**ABOUT THIS TASK:** Reproduce all of the data word for word.

**THE DATA:**
When LaIrSi (P2₁3, cubic) is calculated with r²SCAN with spin-orbit coupling, the r2SCAN mean spin splitting at EF is 82 meV.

First-principles data

| crystal | space group | theory | result |
|---|---|---|---|
| Zr2BN | R-3m | PBEsol, fully quasi-harmonic | direction-averaged CLTE (PBEsol, full QHA, T = 300 K) 5.9 ppm/K |
| antiperovskite Tb₃InN | - | DFT-PBEsol | direction-averaged CLTE (PBEsol, full QHA, T = 300 K) 8.8 ppm/K; absolute ratio of negative- to positive-Grüneisen mode contributions to thermal expansion at 300 K (PBEsol) 0.0 % |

Computed values

We ran PBE+U on AuMnF4 in I4/mcm and found that its largest spin moment on one atom is 4.670 μB. When Mg4Zn3O7 in R3m (at 8 GPa) is calculated with mBJ, the hole mass (harmonic mean over directions) is 1.579 m_e. We ran DFT-r2SCAN on ZnSiN₂ (zinc silicon nitride) in P3m1 (3 GPa) and found that its calculated band gap is 0.92 eV. We ran DFT (LDA) on manganese nickel gallium nitride (Mn₂NiGaN) in P4/mmm ([001]–[100] shear strain: +1.8%) and found that its density of states within about 0.2 eV of the Fermi level is 0.586 states/eV per atom, its spin polarisation near the Fermi level is -5.07 %, its largest spin moment on one atom is 1.393 μB, its energy relative to the unstrained cell is 0.806 meV/atom and its shear stress is 1.326 GPa. We ran DFT-PBEsol on AgBGe in P6₃/mmc and found that its density of states within about 0.2 eV of the Fermi level is 0.155 states/eV per atom. When scandium aluminum arsenide (ScAlAs₂) in P4/mmm is calculated with WC, the mean Fermi velocity is 5.901 10⁵ m/s. We ran PET-OMat-S (machine-learned potential) on zirconium tungsten nitride (Zr₂W₃N₅) in R3̄m and found that its volume is 11.0 Å³/atom. We ran DFT-PBEsol on Ag₂Ni₃SbO₈ in R3̄m and found that its calculated band gap is 0.00 eV. When lead tin niobium oxide (PbSnNb₂O₆) in P4/mmm is calculated with vdW-DF-C09, the volume is 13.2 Å³/atom. We ran PET-MAD-S 1.6 (machine-learned potential) on YSc5N6 in Pmmm (+1.6% biaxial strain in the (001) plane) and found that its volume is 12.2 Å³/atom. When HfZrO₄ (HZO) in Pc (-1.6% (001) biaxial strain) is calculated with PET-OMAD-S (machine-learned potential), the lowest optical phonon at the zone centre (negative if imaginary) is 125.1 cm⁻¹. We ran rev-vdW-DF2 on WMo3Te8 in Imm2 (-1% biaxial strain in the (010) plane) and found that its longest distance from Te to its first shell of neighbours is 2.731 Å and its strain normal to the (010) plane is 0.500 %. When MgCd2STe2 in Imm2 is calculated with PET-OMat-S (machine-learned potential), the volume is 31.7 Å³/atom. When HfTiNi2Si4 in Pm (-2% uniaxial strain along [100]) is calculated with DFT-PBE, the energy relative to the unstrained cell is 3.455 meV/atom and the uniaxial stress, positive in tension is -3.451 GPa. We ran rigid-ion Morse (force field) on calcium zinc oxide (CaZn₅O₆) in P4̄m2 and found that its volume is 12.6 Å³/atom. We ran DFT-PBE on gallium aluminum arsenide (Ga₃AlAs₄) in P3m1 (2 GPa) and found that its hole mass (harmonic mean over directions) is 0.117 m_e.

Simulation summary

DFT-r2SCAN run on GaInNAs (R3m, no. 160), +1.2% equibiaxial strain in (0001) finished: volume per atom = 19 Å3/atom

**RESULT OF THIS EXERCISE:**
When LaIrSi (P2₁3, cubic) is calculated with r²SCAN with spin-orbit coupling, the r2SCAN mean spin splitting at EF is 82 meV.

First-principles data

| crystal | space group | theory | result |
|---|---|---|---|
| Zr2BN | R-3m | PBEsol, fully quasi-harmonic | direction-averaged CLTE (PBEsol, full QHA, T = 300 K) 5.9 ppm/K |
| antiperovskite Tb₃InN | - | DFT-PBEsol | direction-averaged CLTE (PBEsol, full QHA, T = 300 K) 8.8 ppm/K; absolute ratio of negative- to positive-Grüneisen mode contributions to thermal expansion at 300 K (PBEsol) 0.0 % |

Computed values

We ran PBE+U on AuMnF4 in I4/mcm and found that its largest spin moment on one atom is 4.670 μB. When Mg4Zn3O7 in R3m (at 8 GPa) is calculated with mBJ, the hole mass (harmonic mean over directions) is 1.579 m_e. We ran DFT-r2SCAN on ZnSiN₂ (zinc silicon nitride) in P3m1 (3 GPa) and found that its calculated band gap is 0.92 eV. We ran DFT (LDA) on manganese nickel gallium nitride (Mn₂NiGaN) in P4/mmm ([001]–[100] shear strain: +1.8%) and found that its density of states within about 0.2 eV of the Fermi level is 0.586 states/eV per atom, its spin polarisation near the Fermi level is -5.07 %, its largest spin moment on one atom is 1.393 μB, its energy relative to the unstrained cell is 0.806 meV/atom and its shear stress is 1.326 GPa. We ran DFT-PBEsol on AgBGe in P6₃/mmc and found that its density of states within about 0.2 eV of the Fermi level is 0.155 states/eV per atom. When scandium aluminum arsenide (ScAlAs₂) in P4/mmm is calculated with WC, the mean Fermi velocity is 5.901 10⁵ m/s. We ran PET-OMat-S (machine-learned potential) on zirconium tungsten nitride (Zr₂W₃N₅) in R3̄m and found that its volume is 11.0 Å³/atom. We ran DFT-PBEsol on Ag₂Ni₃SbO₈ in R3̄m and found that its calculated band gap is 0.00 eV. When lead tin niobium oxide (PbSnNb₂O₆) in P4/mmm is calculated with vdW-DF-C09, the volume is 13.2 Å³/atom. We ran PET-MAD-S 1.6 (machine-learned potential) on YSc5N6 in Pmmm (+1.6% biaxial strain in the (001) plane) and found that its volume is 12.2 Å³/atom. When HfZrO₄ (HZO) in Pc (-1.6% (001) biaxial strain) is calculated with PET-OMAD-S (machine-learned potential), the lowest optical phonon at the zone centre (negative if imaginary) is 125.1 cm⁻¹. We ran rev-vdW-DF2 on WMo3Te8 in Imm2 (-1% biaxial strain in the (010) plane) and found that its longest distance from Te to its first shell of neighbours is 2.731 Å and its strain normal to the (010) plane is 0.500 %. When MgCd2STe2 in Imm2 is calculated with PET-OMat-S (machine-learned potential), the volume is 31.7 Å³/atom. When HfTiNi2Si4 in Pm (-2% uniaxial strain along [100]) is calculated with DFT-PBE, the energy relative to the unstrained cell is 3.455 meV/atom and the uniaxial stress, positive in tension is -3.451 GPa. We ran rigid-ion Morse (force field) on calcium zinc oxide (CaZn₅O₆) in P4̄m2 and found that its volume is 12.6 Å³/atom. We ran DFT-PBE on gallium aluminum arsenide (Ga₃AlAs₄) in P3m1 (2 GPa) and found that its hole mass (harmonic mean over directions) is 0.117 m_e.

Simulation summary

DFT-r2SCAN run on GaInNAs (R3m, no. 160), +1.2% equibiaxial strain in (0001) finished: volume per atom = 19 Å3/atom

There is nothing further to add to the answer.